_Work to complete:_
State how many lines in the records hold the word "Poisson", giving the number and no other text.

(Saved entries)

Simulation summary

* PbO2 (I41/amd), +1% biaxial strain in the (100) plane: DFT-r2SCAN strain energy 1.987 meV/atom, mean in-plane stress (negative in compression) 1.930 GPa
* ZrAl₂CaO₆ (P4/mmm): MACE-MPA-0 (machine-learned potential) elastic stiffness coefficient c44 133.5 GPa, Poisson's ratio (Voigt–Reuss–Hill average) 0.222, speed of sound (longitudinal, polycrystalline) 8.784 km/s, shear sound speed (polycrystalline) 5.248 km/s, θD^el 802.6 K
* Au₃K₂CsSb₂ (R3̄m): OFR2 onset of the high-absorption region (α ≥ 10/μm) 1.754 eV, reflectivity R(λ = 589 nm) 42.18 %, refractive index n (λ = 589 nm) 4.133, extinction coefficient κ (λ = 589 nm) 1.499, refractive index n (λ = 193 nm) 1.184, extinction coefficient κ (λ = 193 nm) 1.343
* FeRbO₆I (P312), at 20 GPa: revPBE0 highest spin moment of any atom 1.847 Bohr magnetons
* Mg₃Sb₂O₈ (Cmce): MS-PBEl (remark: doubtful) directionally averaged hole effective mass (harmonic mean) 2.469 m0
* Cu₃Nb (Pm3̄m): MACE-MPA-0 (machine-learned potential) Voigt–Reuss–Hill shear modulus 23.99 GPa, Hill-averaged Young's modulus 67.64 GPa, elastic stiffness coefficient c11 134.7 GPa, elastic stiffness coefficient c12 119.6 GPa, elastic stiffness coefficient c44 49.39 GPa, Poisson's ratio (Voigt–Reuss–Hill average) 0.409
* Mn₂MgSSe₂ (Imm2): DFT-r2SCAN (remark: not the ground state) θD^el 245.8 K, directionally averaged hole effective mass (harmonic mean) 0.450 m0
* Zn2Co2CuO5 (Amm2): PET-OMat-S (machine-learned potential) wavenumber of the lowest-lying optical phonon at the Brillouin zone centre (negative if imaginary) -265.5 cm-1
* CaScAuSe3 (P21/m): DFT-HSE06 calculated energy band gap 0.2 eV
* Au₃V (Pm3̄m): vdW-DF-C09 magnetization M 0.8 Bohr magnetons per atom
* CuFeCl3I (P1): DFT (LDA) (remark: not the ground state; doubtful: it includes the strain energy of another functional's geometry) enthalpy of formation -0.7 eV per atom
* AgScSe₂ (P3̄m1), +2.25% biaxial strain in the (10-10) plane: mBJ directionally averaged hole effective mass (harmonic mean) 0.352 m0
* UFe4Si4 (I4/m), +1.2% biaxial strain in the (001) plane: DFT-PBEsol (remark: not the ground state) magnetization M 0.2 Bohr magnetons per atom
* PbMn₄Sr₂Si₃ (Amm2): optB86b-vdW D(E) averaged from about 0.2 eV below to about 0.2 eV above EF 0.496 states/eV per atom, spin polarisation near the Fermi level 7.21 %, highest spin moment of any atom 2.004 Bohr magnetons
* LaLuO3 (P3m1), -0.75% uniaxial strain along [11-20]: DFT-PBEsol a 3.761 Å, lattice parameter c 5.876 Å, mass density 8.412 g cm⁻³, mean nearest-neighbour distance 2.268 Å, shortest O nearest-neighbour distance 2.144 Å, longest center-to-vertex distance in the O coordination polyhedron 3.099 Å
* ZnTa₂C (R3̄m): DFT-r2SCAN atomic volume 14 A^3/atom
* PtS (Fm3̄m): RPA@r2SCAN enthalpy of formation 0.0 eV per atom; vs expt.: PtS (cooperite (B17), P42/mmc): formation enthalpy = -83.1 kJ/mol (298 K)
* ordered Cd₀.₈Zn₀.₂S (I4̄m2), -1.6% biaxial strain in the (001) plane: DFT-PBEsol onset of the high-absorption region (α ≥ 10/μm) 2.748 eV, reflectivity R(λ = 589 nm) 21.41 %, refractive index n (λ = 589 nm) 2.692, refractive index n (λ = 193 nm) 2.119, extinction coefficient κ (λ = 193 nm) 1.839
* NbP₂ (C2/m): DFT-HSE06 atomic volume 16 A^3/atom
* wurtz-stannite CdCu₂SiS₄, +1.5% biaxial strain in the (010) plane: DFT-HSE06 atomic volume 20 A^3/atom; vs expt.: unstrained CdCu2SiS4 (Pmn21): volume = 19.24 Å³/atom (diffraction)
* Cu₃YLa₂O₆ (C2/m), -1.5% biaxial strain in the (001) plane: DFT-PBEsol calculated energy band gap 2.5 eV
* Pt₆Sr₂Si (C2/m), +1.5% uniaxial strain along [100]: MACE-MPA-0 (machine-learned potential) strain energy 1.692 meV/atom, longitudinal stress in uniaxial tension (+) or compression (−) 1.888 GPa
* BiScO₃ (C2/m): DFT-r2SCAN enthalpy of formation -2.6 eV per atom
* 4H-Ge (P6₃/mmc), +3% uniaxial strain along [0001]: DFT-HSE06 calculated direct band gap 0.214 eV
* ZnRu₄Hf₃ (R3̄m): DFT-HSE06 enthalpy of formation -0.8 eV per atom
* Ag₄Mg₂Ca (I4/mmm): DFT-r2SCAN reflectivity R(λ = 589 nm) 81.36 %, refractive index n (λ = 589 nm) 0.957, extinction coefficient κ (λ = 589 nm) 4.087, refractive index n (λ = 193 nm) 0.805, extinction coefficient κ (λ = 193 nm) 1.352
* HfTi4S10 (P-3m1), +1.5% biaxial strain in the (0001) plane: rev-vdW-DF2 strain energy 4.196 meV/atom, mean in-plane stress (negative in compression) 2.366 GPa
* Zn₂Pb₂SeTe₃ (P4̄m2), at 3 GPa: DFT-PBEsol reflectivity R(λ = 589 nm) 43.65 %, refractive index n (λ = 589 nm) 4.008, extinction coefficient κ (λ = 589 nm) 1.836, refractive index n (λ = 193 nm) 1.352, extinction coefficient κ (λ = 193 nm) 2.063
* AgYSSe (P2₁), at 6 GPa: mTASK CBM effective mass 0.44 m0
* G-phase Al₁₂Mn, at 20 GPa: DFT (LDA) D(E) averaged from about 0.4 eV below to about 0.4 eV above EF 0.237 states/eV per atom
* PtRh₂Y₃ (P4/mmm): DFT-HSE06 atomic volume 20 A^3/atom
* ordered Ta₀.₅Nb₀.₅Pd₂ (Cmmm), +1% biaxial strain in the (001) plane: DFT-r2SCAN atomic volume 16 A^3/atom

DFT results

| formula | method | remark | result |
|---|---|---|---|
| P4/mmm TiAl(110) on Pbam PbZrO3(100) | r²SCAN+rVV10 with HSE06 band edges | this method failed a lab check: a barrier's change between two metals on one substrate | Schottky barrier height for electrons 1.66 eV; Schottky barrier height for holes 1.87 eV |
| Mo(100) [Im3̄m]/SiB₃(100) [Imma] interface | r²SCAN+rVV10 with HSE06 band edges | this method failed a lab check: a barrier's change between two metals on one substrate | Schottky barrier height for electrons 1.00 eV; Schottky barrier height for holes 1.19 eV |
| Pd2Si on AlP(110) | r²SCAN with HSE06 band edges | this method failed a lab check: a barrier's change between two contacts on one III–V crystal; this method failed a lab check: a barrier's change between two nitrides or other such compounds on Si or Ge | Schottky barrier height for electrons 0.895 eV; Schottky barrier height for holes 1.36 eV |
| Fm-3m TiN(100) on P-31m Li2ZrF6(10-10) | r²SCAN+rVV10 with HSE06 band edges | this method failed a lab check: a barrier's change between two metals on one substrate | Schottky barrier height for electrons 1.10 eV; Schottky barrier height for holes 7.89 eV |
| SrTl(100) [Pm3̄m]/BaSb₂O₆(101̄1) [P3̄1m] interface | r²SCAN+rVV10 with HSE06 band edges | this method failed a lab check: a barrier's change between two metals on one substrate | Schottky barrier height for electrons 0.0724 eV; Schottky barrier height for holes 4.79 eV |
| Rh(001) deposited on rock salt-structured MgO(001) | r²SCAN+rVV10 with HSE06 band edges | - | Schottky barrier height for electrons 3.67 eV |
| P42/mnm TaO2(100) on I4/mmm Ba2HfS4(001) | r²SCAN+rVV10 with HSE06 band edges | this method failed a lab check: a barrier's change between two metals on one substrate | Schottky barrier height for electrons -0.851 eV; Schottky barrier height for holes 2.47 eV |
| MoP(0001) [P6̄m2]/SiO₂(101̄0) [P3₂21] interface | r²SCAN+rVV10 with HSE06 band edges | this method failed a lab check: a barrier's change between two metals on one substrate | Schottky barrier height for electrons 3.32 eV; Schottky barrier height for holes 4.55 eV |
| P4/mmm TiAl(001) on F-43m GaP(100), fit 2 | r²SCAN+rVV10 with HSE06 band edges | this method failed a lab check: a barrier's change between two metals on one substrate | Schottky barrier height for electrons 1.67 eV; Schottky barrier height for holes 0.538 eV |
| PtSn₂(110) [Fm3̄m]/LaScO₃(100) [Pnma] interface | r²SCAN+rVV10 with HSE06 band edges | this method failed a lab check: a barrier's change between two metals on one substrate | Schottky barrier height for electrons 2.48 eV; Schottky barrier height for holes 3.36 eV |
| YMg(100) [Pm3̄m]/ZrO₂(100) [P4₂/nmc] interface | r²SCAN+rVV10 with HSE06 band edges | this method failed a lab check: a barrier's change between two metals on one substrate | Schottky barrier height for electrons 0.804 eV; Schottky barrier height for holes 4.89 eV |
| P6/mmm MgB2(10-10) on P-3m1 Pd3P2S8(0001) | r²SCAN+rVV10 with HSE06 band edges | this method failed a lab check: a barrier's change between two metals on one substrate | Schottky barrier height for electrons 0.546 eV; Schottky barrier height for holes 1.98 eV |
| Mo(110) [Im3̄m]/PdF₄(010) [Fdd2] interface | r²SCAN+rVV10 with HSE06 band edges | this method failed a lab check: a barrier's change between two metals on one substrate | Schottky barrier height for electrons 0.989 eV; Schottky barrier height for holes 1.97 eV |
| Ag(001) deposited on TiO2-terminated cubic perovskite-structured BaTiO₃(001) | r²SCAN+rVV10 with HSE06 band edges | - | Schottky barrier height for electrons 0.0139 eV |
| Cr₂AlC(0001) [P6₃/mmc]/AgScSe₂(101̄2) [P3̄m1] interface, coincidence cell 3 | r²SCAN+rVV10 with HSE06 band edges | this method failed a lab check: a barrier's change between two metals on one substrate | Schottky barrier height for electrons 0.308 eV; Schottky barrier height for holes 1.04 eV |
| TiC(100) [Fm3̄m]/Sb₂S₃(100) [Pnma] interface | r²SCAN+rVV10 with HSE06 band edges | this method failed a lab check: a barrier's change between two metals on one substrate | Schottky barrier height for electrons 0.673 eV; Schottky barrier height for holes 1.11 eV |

_Task answer:_
2